The name Barnabas literally means “son of encouragement” and that’s what he was. The Scriptures say that Barnabas was a “good man” and “full of the Holy Ghost and of faith.” He encouraged peace and harmony in the early church. He picked up His cross and followed Jesus. He sold his land and gave it to the church to help care for the poor. He hated his life to keep it. He laid down his life in order to take it up again. He believed the Gospel which he himself preached.

But for all of those followers of Jesus we are not spared a cross but given one. Our enemies are constantly at war with us. The devil, the world, and our sinful flesh always threatening to destroy us. Whether we live in the first century or the twenty-first, the spiritual warfare is much the same. This sinful and violent world has always been inhospitable to the Gospel. Perhaps it wouldn’t be the worst thing in the world if persecution did increase in our own country. By and large our freedom has been taken for granted. We really don’t know what we have until you have to suffer and die for it – which are brothers and sisters in Africa know too well, as we are busy sleeping in on Sunday mornings.

In our Gospel, Jesus tells his disciples that they are being sent out as sheep in the midst of wolves. He is telling them plainly that they will be beaten, scourged, hunted down and tortured to deny His name. Frankly sheep are easy prey for wolves, and sheep are meant to be eaten. Yet he promises that they should not worry what to say at the awful moment but that the Holy Spirit will give them their words, namely that they would not deny their Lord at the point of death.

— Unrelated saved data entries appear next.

Calculated properties

* Sc4InN5 in C2/m, (100) surface, 9.2 Å film: DFT (PBEsol) computed band gap 0.00 eV
* 4H-NbSe2 in P-6m2, sheet, 5 layers: PBE+D3(BJ) computed band gap 0.00 eV [measured: bulk NbSe2 (P-6m2): band gap 0 eV (a metal, no gap)]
Simulation summary

One CO molecule in organosilicate glass (SiCOH) with CH3/Si = 1 (Si22C22O33H66 model) (at the bottleneck of one simulation cell, centered 1.76 Å from the nearest atom of the unperturbed glass, shortest guest–host contact O···H 2.34 Å) was studied in PBE0-D3(BJ) on r2SCAN+rVV10 geometries (remark: not checked against measurements; the glass is a bond-switching model), where its permeation barrier (highest point on the lowest-barrier path through the glass, relative to the free gas) equals 0.18 eV and its migration barrier from the lowest-energy site to the highest saddle point on the most favorable path through the glass equals 0.44 eV.
One CH4 molecule in Si27C18O45H54 model of porous organosilicate glass (SiCOH) with two methyls for every three silicon atoms was studied in rev-vdW-DF2 on r2SCAN+rVV10 geometries (remark: not checked against measurements; the glass is a bond-switching model; in some cells a lower path may be missing, or the top is approximate, as no saddle converged, or one of the path's saddles is unconfirmed, so the barrier may be too low, or the gas only turns or shifts at the saddle, or what the saddle joins is unconfirmed), where its 5-cell median of the bottleneck energy on the easiest permeation path through the glass, relative to the permeant in vacuum equals -0.11 eV and its overall diffusion barrier along the optimal minimum-energy path (MEP) through the glass, referenced to the lowest-energy site (5-cell median) equals 0.14 eV.
Within PBE0-D3(BJ) on r2SCAN+rVV10 geometries, one Ne atom in BPSG with an atomic ratio B:P:Si = 3:2:14 (modeled as Si28B6P4O75) (at the bottleneck window of one cell, a ring made up of 4 Si, 1 B, 2 P and 7 O, centered 2.02 Å from the nearest atom of the guest-free glass, shortest contact r(Ne···O) = 2.41 Å) (remark: not checked against measurements; the glass is a bond-switching model; the top is approximate, as no saddle converged) is found to have a permeation barrier (highest point on the lowest-barrier path through the glass, relative to the free gas) of 0.67 eV and a migration barrier from the lowest-energy site to the highest saddle point on the most favorable path through the glass of 0.75 eV.
Within rev-vdW-DF2 on r2SCAN+rVV10 geometries, one Xe atom in amorphous Si40C44H60 (SiC:H, [H] = 42 at.%) (remark: not checked against measurements; the glass is a bond-switching model; in some cells the top is approximate, as no saddle converged) is found to have a 5-cell median of the bottleneck energy on the easiest permeation path through the glass, relative to the permeant in vacuum of 3.58 eV and an overall diffusion barrier along the optimal minimum-energy path (MEP) through the glass, referenced to the lowest-energy site (5-cell median) of 3.07 eV.
One H2O molecule in amorphous Si40O40N18C10H14 cell representing SiOCN with 11 at.% H (at the bottleneck of one simulation cell, centered 3.09 Å from the nearest atom of the unperturbed glass, shortest guest–host contact H···O 2.18 Å) was studied in PBE0-D3(BJ) on r2SCAN+rVV10 geometries (remark: not checked against measurements; the glass is a bond-switching model; for the intact gas, which may also react with the glass; the top is approximate, as no saddle converged), where its permeation barrier (highest point on the lowest-barrier path through the glass, relative to the free gas) equals -0.45 eV and its migration barrier from the lowest-energy site to the highest saddle point on the most favorable path through the glass equals 0.32 eV.
Within PBE0-D3(BJ) on r2SCAN+rVV10 geometries, one Kr atom in hydrogenated a-SiCN containing 21 atom % H (Si46N32C26H28 supercell) (bottleneck ring of one model cell (9 Si, 4 C, 5 N), center-to-nearest-atom distance 1.28 Å in the undisturbed glass, minimum contact distance 2.17 Å (Kr···H)) (remark: not checked against measurements; the glass is a bond-switching model) is found to have a permeation barrier (highest point on the lowest-barrier path through the glass, relative to the free gas) of 3.23 eV and a migration barrier from the lowest-energy site to the highest saddle point on the most favorable path through the glass of 2.96 eV.
Within PBE0-D3(BJ) on r2SCAN+rVV10 geometries, one H2 molecule in amorphous SiOₓ with x = 1.75 (modelled as Si40O70) (at one cell's bottleneck, in a ring of 7 Si and 6 O atoms, centred 2.45 Å from the nearest atom of the undisturbed glass, closest contact H to O 2.58 Å) (remark: not checked against measurements; the glass is a bond-switching model) is found to have a permeation barrier (highest point on the lowest-barrier path through the glass, relative to the free gas) of 0.09 eV and a migration barrier from the lowest-energy site to the highest saddle point on the most favorable path through the glass of 0.24 eV.
One HCl molecule in amorphous Si4O5N2 (at one cell's bottleneck, in a ring of 6 Si, 1 N and 5 O atoms, centred 1.93 Å from the nearest atom of the undisturbed glass, closest contact H to O 2.25 Å) was studied in r2SCAN+rVV10 (remark: not checked against measurements; a learned potential made the glass; for the intact gas, which may also react with the glass), where its permeation barrier (highest point on the lowest-barrier path through the glass, relative to the free gas) equals 2.34 eV, its migration barrier from the lowest-energy site to the highest saddle point on the most favorable path through the glass equals 2.81 eV and its ZPE correction to the permeation barrier equals 0.08 eV.
Within r2SCAN on r2SCAN+rVV10 geometries, one H2 molecule in Al2SiO5 in non-crystalline form (one amorphous cell, at its Al2Si3O5 ring bottleneck, nearest atom 1.64 Å from the center in the gas-free matrix, minimum penetrant–matrix distance H–O 2.00 Å) (remark: not checked against measurements; a learned potential made the glass) is found to have a permeation barrier (highest point on the lowest-barrier path through the glass, relative to the free gas) of 1.41 eV and a migration barrier from the lowest-energy site to the highest saddle point on the most favorable path through the glass of 1.26 eV.
Within PBE0-D3(BJ) on r2SCAN+rVV10 geometries, one Ne atom in hydrogenated amorphous silicon carbonitride (SiCN:H) with 39% H (modelled as Si36N22C28H54) (remark: not checked against measurements; the glass is a bond-switching model) is found to have a 5-cell median of the bottleneck energy on the easiest permeation path through the glass, relative to the permeant in vacuum of 0.16 eV and an overall diffusion barrier along the optimal minimum-energy path (MEP) through the glass, referenced to the lowest-energy site (5-cell median) of 0.23 eV.
One CO2 molecule in carbon-doped oxide (SiCOH) with one CH3 for every three Si (amorphous Si30C10O55H30 model) (at the bottleneck of one simulation cell, centered 2.33 Å from the nearest atom of the unperturbed glass, shortest guest–host contact O···H 2.23 Å) was studied in r2SCAN+rVV10 (remark: not checked against measurements; the glass is a bond-switching model), where its permeation barrier (highest point on the lowest-barrier path through the glass, relative to the free gas) equals -0.12 eV, its migration barrier from the lowest-energy site to the highest saddle point on the most favorable path through the glass equals 0.29 eV and its ZPE correction to the permeation barrier equals 0.02 eV.
One N2 molecule in non-crystalline SiO2 with 1 mol of OH per 6 mol of Si (simulation cell Si36O75H6) (at the migration bottleneck of one glass model, inside a ring with 10 Si and 10 O members, centred 2.31 Å from the nearest atom before gas insertion, tightest contact 2.62 Å from guest N to host O) was studied in rev-vdW-DF2 on r2SCAN+rVV10 geometries (remark: not checked against measurements; the glass is a bond-switching model; the top is approximate, as no saddle converged), where its permeation barrier (highest point on the lowest-barrier path through the glass, relative to the free gas) equals 0.50 eV and its migration barrier from the lowest-energy site to the highest saddle point on the most favorable path through the glass equals 0.77 eV.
Simulation summary

monoclinic N2SeS2O2 in C2/c, (110) slab by r2SCAN+rVV10 → E_surf 0.17 J m⁻²
Ta3B2 in P4/mbm, (210) surface by GGA-PBEsol → E_surf 3.71 J m⁻²
tetragonal Zr2Nb2Rh in I4/mmm, (107) slab by r2SCAN meta-GGA → E_surf 2.03 J m⁻²
tetragonal Fe2WO6 in P42/mnm, (211) slab by r2SCAN meta-GGA → E_surf 0.83 J m⁻²
Hf3SnC in Cmcm, (130) surface by GGA-PBEsol → E_surf 1.85 J m⁻²
monoclinic Ho4Pd3AgAs4 in Pm, (013) slab by r2SCAN meta-GGA → E_surf 1.16 J m⁻²
Li3BiSiO5 in Pna21, (120) surface by r2SCAN meta-GGA (remark: perhaps lowered by a distortion) → E_surf 0.48 J m⁻²
Zr4CoPd in I422, (110) surface by r2SCAN meta-GGA → E_surf 1.82 J m⁻²
Ir3Ge7-type molybdenum antimonide, (211) slab by r2SCAN meta-GGA → E_surf 0.93 J m⁻²
tetragonal La2MgRu2 in P4/mbm, (102) slab by r2SCAN meta-GGA (remark: perhaps lowered by a distortion) → E_surf 0.75 J m⁻²
orthorhombic Ti3WMo2B4 in Amm2, (021) slab by r2SCAN meta-GGA → E_surf 3.35 J m⁻²
cubic CaZn in Pm-3m, (110) slab by r2SCAN+rVV10 → E_surf 0.85 J m⁻²
hexagonal Y3Pd2Ag3 in P-62m, (10-10) slab by r2SCAN+rVV10 → E_surf 1.36 J m⁻²
monoclinic Hg8Cd7PtO16 in C2/m, (130) slab by r2SCAN meta-GGA (remark: may be polar) → E_surf 0.58 J m⁻²
rhombohedral Ca4NiO6 in R-3c, (01-12) slab, no spin by r2SCAN meta-GGA → E_surf 1.41 J m⁻²
tetragonal Cu16HgZn7Ge8S32 in P-42m, (221) slab by r2SCAN meta-GGA (remark: may be polar) → E_surf 0.61 J m⁻²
According to SevenNet-0 (machine-learned potential), La$_{4}$PbSb$_{2}$ (I$\bar{4}$2d, #122) (+0.8% biaxial strain in the (001) plane) has an average volume per atom of 34 Å³ per atom.

At the DFT-PBEsol level, In$_{2}$GaP$_{2}$Sb (Imm2, #44) shows a formation energy per atom of -0.2 eV/atom.

According to DFT (r2SCAN), ZrWSi$_{2}$ (Pmmm, #47) (at 6 GPa) has a maximum distance from Si to its first-shell neighbors of 2.996 Å and a volume change of -3.399 %.

According to HSE06@PBE, 4H-silicon carbide (P6$_{3}$mc, #186) (-0.5% uniaxial strain along [0001]) has a calculated VBM–CBM gap of 3.2 eV. Experiment gives unstrained SiC (4H, P63mc) a band gap of 3.26 eV (below 5 K).

At the PBE+U level, Na$_{4}$Cr$_{3}$CoO$_{8}$ (P2/m, #10) shows a maximum site-projected spin moment of 2.940 μB.

At the DFT-PBEsol level, In2GaBTe6 (P-6m2) shows a formation energy per atom of 0.2 eV/atom.

At the MACE-MPA-0 (machine-learned potential) level, CoCu (P-6m2) shows a G$_{VRH}$ of 59.21 GPa, a VRH Young's modulus of 158.4 GPa, an elastic constant C$_{11}$ of 278.4 GPa, an elastic constant C$_{12}$ of 175.1 GPa, an elastic constant C$_{13}$ of 74.31 GPa and an elastic constant C$_{33}$ of 273.1 GPa.

At the DFT (LDA) level, VPtSe4 (P2/m) shows a magnetic moment per atom of 0.2 Bohr magnetons per atom.

At the DFT-PBEsol level, Hf$_{2}$NbO$_{6}$ (P$\bar{3}$m1, #164) shows a formation energy per atom of -3.1 eV/atom.

At the rev-vdW-DF2 level, WMo$_{3}$S$_{4}$Se$_{4}$ (P3m1, #156) (+1.8% shear strain between [11-20] and [1-100]) (remark: doubtful: the gap is so narrow that the bands may be inverted) shows a hole effective mass (harmonic mean over directions) of 1.138 mₑ.

According to SevenNet-0+D3(BJ) (machine-learned potential), ZnSnO$_{2}$ (P4mm, #99) (remark: doubtful: it relaxed to a cell whose proportions differ from the given one's by over 8%) has an average volume per atom of 15 Å³ per atom.

According to hybrid DFT (HSE06), W2MoSi6 (C222) (+4.5% shear strain between [001] and [010]) has a calculated VBM–CBM gap of 0.3 eV.

According to DFT-PBE, Li2InScO4 (P-3m1) has a calculated VBM–CBM gap of 2.4 eV.

According to DFT-PBEsol, MgCu$_{3}$S$_{2}$Se$_{2}$ (P3m1, #156) has a compression modulus of 76 GPa.

According to GFN1-xTB (tight binding), Ga3As2P (P3m1) has a G$_{VRH}$ of 31.59 GPa, a VRH Young's modulus of 80.76 GPa, an elastic constant C$_{11}$ of 108.0 GPa, an elastic constant C$_{12}$ of 41.12 GPa, an elastic constant C$_{13}$ of 33.65 GPa and an elastic constant C$_{33}$ of 113.5 GPa.

At the PET-OMat-S (machine-learned potential) level, CoPdGeSi (Pm, #6) shows a G$_{VRH}$ of 64.00 GPa and a VRH Young's modulus of 168.4 GPa.

According to DFT-PBE, AgAl$_{5}$Se$_{8}$ (F$\bar{4}$3m, #216) has a calculated min. direct gap of 0.418 eV.

At the rVV10 level, otavite (cadmium carbonate) (R$\bar{3}$c, #167) (+4.5% biaxial strain in the (0001) plane, other dimensions held) shows a hole effective mass (harmonic mean over directions) of 1.956 mₑ, an elastic strain energy of 34.78 meV/atom and a mean in-plane stress (negative in compression) of 9.779 GPa.

At the DFT-PBEsol level, PbSiS₄ (I4̄) (at 1.5 GPa) shows a volume change of -8.061 %.

According to DFT-PBEsol, Ba$_{2}$SrTi$_{3}$O$_{9}$ (Cmmm, #65) (+1.6% uniaxial strain along [100]) has an average volume per atom of 12 Å³ per atom.

According to DFT-PBEsol, Al$_{4}$As$_{3}$P (P$\bar{4}$3m, #215) has an elastic constant C$_{44}$ of 52.96 GPa, a Poisson's ratio (Voigt–Reuss–Hill average) of 0.272, an empirical-model Hv of 6.163 GPa, a longitudinal acoustic velocity (polycrystalline average) of 6.206 km/s, a v$_{t}$ (polycrystal) of 3.474 km/s and an elastic Debye temperature θ$_{D}$ of 408.9 K.

According to DFT-PBE, SnSiO4 (C2221) has an average electron effective mass of 0.57 mₑ.

According to DFT-PBE, rock-salt LiBr (Fm-3m) (at 1 GPa) has an average electron effective mass of 0.34 mₑ.

According to DFT-PBEsol, Cd7HgTe8 (Cm) has an average volume per atom of 34 Å³ per atom.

Just like Jonah in the belly of the whale, believers will not ultimately be consumed – not by enemies – not by suffering – and not by death. Following Jesus you will walk through the belly of the earth into much greener pastures, bathed in heavenly light. By the blood of the cross you are confirmed as His own. Confirmation-vow breakers are restored, and sins are forgiven. You are buried with Him through Baptism into death. You are raised with him through baptism in the resurrection. Into new life, free from sin, you can step out from death’s dark shadow by the call of the Gospel. God loves sinners. Like Barnabas, you can be considered a son and daughter of encouragement – light of the world and salt of the earth.

The Lord says “Be faithful unto death, and I will give you the crown of life” (Rev. 2:10). In the words of Paul, your own “slight momentary affliction is preparing for you an eternal weight of glory beyond all comparison.” (2 Cor. 4:17). From Calvary itself, we know that God works the very greatest things through suffering and martyrdom.

Someday, when I gain a little encouragement of my own, I am going to change our big sign in front of the church to say simply, “Come and die with us.” Perhaps it would turn a few heads. Yet what better hope could we have than to simply die and rise with Jesus? Amen.